THE DEFAMATION FORTRESS

Clergy accused of molestation or child sexual abuse may be subject to criminal prosecution, civil lawsuits, and church disciplinary actions.  In the latter category, the church, all of them, had to face the grim reality that failure to publicly reveal a finding of credibility in such an investigation will no longer be tolerated by church members, especially those otherwise loyal to the offering basket.  The church found that the instinctive response of a church to rehabilitate, forgive, and to reinstate was no longer viable for clergy.  The church came to this realization late because the church did not soon enough see the need to treat clergy with seemingly less compassion than laity.

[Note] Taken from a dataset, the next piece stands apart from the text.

Computed values

At the rev-vdW-DF2 level, ordered Ge0.5Si0.5C (P-6m2) shows a minimum optical phonon frequency ω_min at the Γ point (imaginary modes negative) of 46.39 cm⁻¹, an average lattice thermal conductivity at 300 K of 48.10 W m⁻¹ K⁻¹, a lattice thermal conductivity perpendicular to the c axis at 300 K of 71.14 W m⁻¹ K⁻¹ and an isotopically pure lattice thermal conductivity κ_pure at 300 K, averaged over x, y and z of 50.57 W m⁻¹ K⁻¹.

In Foley v McElroy, Slip. Op. (Cal. App. 2021) the state appellate court affirmed dismissal of the Plaintiff’s defamation claim by the trial court.  The Plaintiff sued because the church listed Plaintiff as “”credibly accused” of child molestation.”  The church disclosed Plaintiff based on two allegations even after a church canonical trial as to one of the allegations “found him “not guilty.””  The appellate court noted by analogy that “[a] basic tenet of American criminal justice is that a not guilty verdict is not a determination of factual innocence.”  To make a defamation claim, the Court held the Plaintiff would have to prove actual innocence and not merely that in a prior adjudication the “prosecution” did not make their case.  In any event, only one prior allegation was adjudicated and not the other.  Therefore, the Plaintiff failed to state a claim for defamation under California law.

While the criminal justice system has the nearly impossible task of determining the truth and punishing the guilty, the church should not undertake such efforts for clergy.  The church that engages in such tasks will find itself not only ill-equipped but accused of aiding and abetting.  The accusation will not come in the criminal justice system, except in rare cases, but rather in the court of public opinion.  The church will find itself even less well equipped to defend itself in the court of public opinion.  Indeed, the church will seem to have lost its way and to have abandoned its true mission.  Meanwhile, clergy defamation claims are rarely tenable and less often successful because the claims cannot bypass the fortress defenses.